Process strips paint off B-1s

  • Published
  • By Jeanne Grimes
  • Oklahoma City Air Logistics Center Public Affairs
Layer by layer, a B-1 Lancer here sheds paint under a pressurized assault by tiny bits of plastic.

It is the first aircraft at the Oklahoma City Air Logistics Center to be stripped by the dry-media process in the high-tech facility used to remove paint.

The medium is a mix of plastics, each with different densities and cutting qualities. The texture is like grains of sand, according to Brian Koehl, a B-1 structural engineer.

The plastics are safe to use on both aluminum and composite parts, which is important since the B-1’s 10,500 square feet of surface area is 10 percent composite, he said.

Previously, workers would “scuff sand” the bomber’s skin to remove enough of the existing coating to create a surface to which new paint could adhere.

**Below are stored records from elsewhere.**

DFT results

Calculations on substitutional yttrium on the scandium site (10-fold site) in intermetallic Sc2RuZn4 (P4/nmm, #129) (substitution level 1/8) with DFT-r2SCAN yield a ΔE_sub of 0.83 eV.

Calculations on Bi substituting for Zr in a sheet of HfZrSnSe6 (1 in 4) with PET-MAD-S 1.6 (machine-learned potential) yield a ΔE_sub of 4.28 eV.

Calculations on substitutional cobalt on the beryllium site in B3 BeSe (substitution level 1/16) with PET-OMat-S (machine-learned potential) yield a ΔE_sub of 1.94 eV.

With AM05, we obtain for substitutional calcium on the strontium site in intermetallic Sr2Au3Al6 (P31m, #157) (substitution level 1/6) (remark: doubtful: it includes the strain energy of another functional's geometry) a ΔE_sub of -0.11 eV.

With r²SCAN+D4, we obtain for substitutional gallium on the aluminum site (site 2 of 3) in In2Al3P5 (indium aluminum phosphide) (Cm, #8) (substitution level 1/9) (remark: doubtful: it includes the strain energy of another functional's geometry) a ΔE_sub of 0.49 eV.

Calculations on substitutional nickel on the cobalt site in Co2AlSi2 (cobalt aluminum silicide) (P-3m1, #164) (substitution level 1/18) with DFT-HSE06 (remark: doubtful: it includes the strain energy of another functional's geometry) yield a ΔE_sub of -0.72 eV.

With r²SCAN+D3(BJ), we obtain for substitutional aluminum on the tin site (site 2 of 5) in Sn7ZnO8 (tin zinc oxide) (Amm2, #38) (substitution level 1/14) a ΔE_sub of -1.54 eV.

With PET-OMAD-S (machine-learned potential), we obtain for substitutional lanthanum on the strontium site (site 1 of 2) in CuSr2O2ClBr (I4mm, #107) (substitution level 1/10) a ΔE_sub of -0.08 eV.

With DFT-PBEsol, we obtain for Ba substituting for Sr in SrLa2SnO6 (R-3) (1 in 4) a ΔE_sub of 0.87 eV.

With PET-OMat-S+D3(BJ) (machine-learned potential), we obtain for substitutional sodium on the magnesium site in MgPd3O6 (magnesium palladium oxide) (Cmmm, #65) (substitution level 1/4) a ΔE_sub of 3.08 eV.

With AM05, we obtain for substitutional bismuth on the tin site (3-fold site) in intermetallic Y3Co2Sn3 (P-1, #2) (substitution level 1/12) (remark: doubtful: it includes the strain energy of another functional's geometry) a ΔE_sub of 0.61 eV.

With DFT-HSE06, we obtain for Zn substituting for Cu in RbCuO (I4/mmm) (1 in 12) (remark: doubtful: it includes the strain energy of another functional's geometry) a ΔE_sub of 1.04 eV.

With r²SCAN+D3(BJ)-ATM, we obtain for V substituting for Zr (site 3 of 3) in HfZr3S6Se2 (P2/m) (1 in 6) a ΔE_sub of 2.89 eV.

With PET-MAD-S 1.6 (machine-learned potential), we obtain for substitutional cadmium on the niobium site (4-fold site) in Nb3Si2 (niobium silicide) (P4/mbm, #127) (substitution level 1/18) a ΔE_sub of 1.84 eV.

Calculations on substitutional aluminum on the indium site in A15 InNb3 (substitution level 1/8) with DFT-PBEsol yield a ΔE_sub of -0.71 eV.

With DFT-PBEsol, we obtain for substitutional chromium on the tungsten site in Rh2WO6 (rhodium tungsten oxide) (P42/mnm, #136) (substitution level 1/4) a ΔE_sub of 1.47 eV.

Calculations on substitutional lanthanum on the europium site in cubic perovskite EuCsF3 (substitution level 1/8) with PET-OMat-S (machine-learned potential) yield a ΔE_sub of 1.01 eV.

Calculations on O substituting for N in Na3N (Pm-3m) (1 in 8) with revTPSS (remark: doubtful: it includes the strain energy of another functional's geometry) yield a ΔE_sub of -4.53 eV.

Calculations on I substituting for S in TiS2 (I41/amd) (1 in 16) with DFT-r2SCAN yield a ΔE_sub of 0.32 eV.

With DFT-r2SCAN, we obtain for substitutional zirconium on the hafnium site in intermetallic Hf2V3Rh (R-3m, #166) (substitution level 1/8) a ΔE_sub of 0.13 eV.

With DFT-PBEsol, we obtain for substitutional cadmium on the zinc site (site 2 of 3) in intermetallic Sr2AuZn4Sn3 (C222, #21) (substitution level 1/12) a ΔE_sub of 0.07 eV.

With DFT-HSE06, we obtain for substitutional cadmium on the zinc site (next to 2 Ga and 1 Zn) in intermetallic Ba3Zn4Ga2 (C2/m, #12) (substitution level 1/12) a ΔE_sub of -0.15 eV.

With DFT-r2SCAN, we obtain for substitutional silicon on the germanium site (site 1 of 3) in Sr2Ir3CuGe4 (strontium iridium copper germanide) (C222, #21) (substitution level 1/12) a ΔE_sub of -0.46 eV.

With MS-PBEl, we obtain for substitutional iridium on the niobium site in cubic double perovskite NbAlSr2O6 (substitution level 1/4) (remark: doubtful: it includes the strain energy of another functional's geometry) a ΔE_sub of 8.62 eV.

Throughout the course of depot maintenance cycles, however, that became more difficult to do, he said.

“We had to find some way to get the paint off,” he said.

The B-1 test subject was built in 1986 and underwent its first depot maintenance in 1990. By 2003, its paint coatings were 15-one-thousandths of an inch thick, five times the thickness of the Lancer’s original paint job.

The aircraft was weighed before and after the chemical stripping, Koehl said, showing it was carrying 1,800 pounds of paint before the chemical strip.

Such weight, “potentially could reduce the (bomber’s) range or increase fuel usage,” he said.

Two years ago, the logistics center workers chemically stripped a B-1. Not only was the process time consuming -- three weeks to mask the aircraft and two weeks to strip it -- but the chemicals could not be used on the plane’s composite parts.

The time it took to mask and strip this B-1 was 18 days, but workers have a goal of 12 days, according to David Painter, a production supervisor.

The new process is a prototype for the B-1, Painter said.

The dry medium, he said, is performing up to expectations, although there have been a few mechanical problems with equipment.

“As far as … how (well) the blaster removes the paint, everything looks great,” Koehl said. “The B-1 program has been looking at processes to remove paint since the early ’90s. Media blasting has been around a number of years, but it just now got to the point (where) it’s safe on composites.”

The spent media is swept up and put into a recovery system, where a series of shakers filter out dust and paint chips. It can be cleaned and reused an estimated 10 times.

The process is preferred by most workers, he said, because there is no chemical smell.

“But this (process) is labor intensive,” Painter said. Workers must hold a hose to spray the composite at 30 pounds per square inch for “four to five hours at a time.”

Both the B-52 Stratofortress and KC-135 Stratotanker have been approved for dry-media stripping. The B-1 was “kind of unique” in that time constraints and the potential for damaging composite parts made traditional chemical strippers unfeasible, Koehl said.

The dry media is a “real good option to try to do away” with pollution caused by chemical strippers, according to Painter.

Twelve B-1 aircraft come through the center each year for depot maintenance, he said.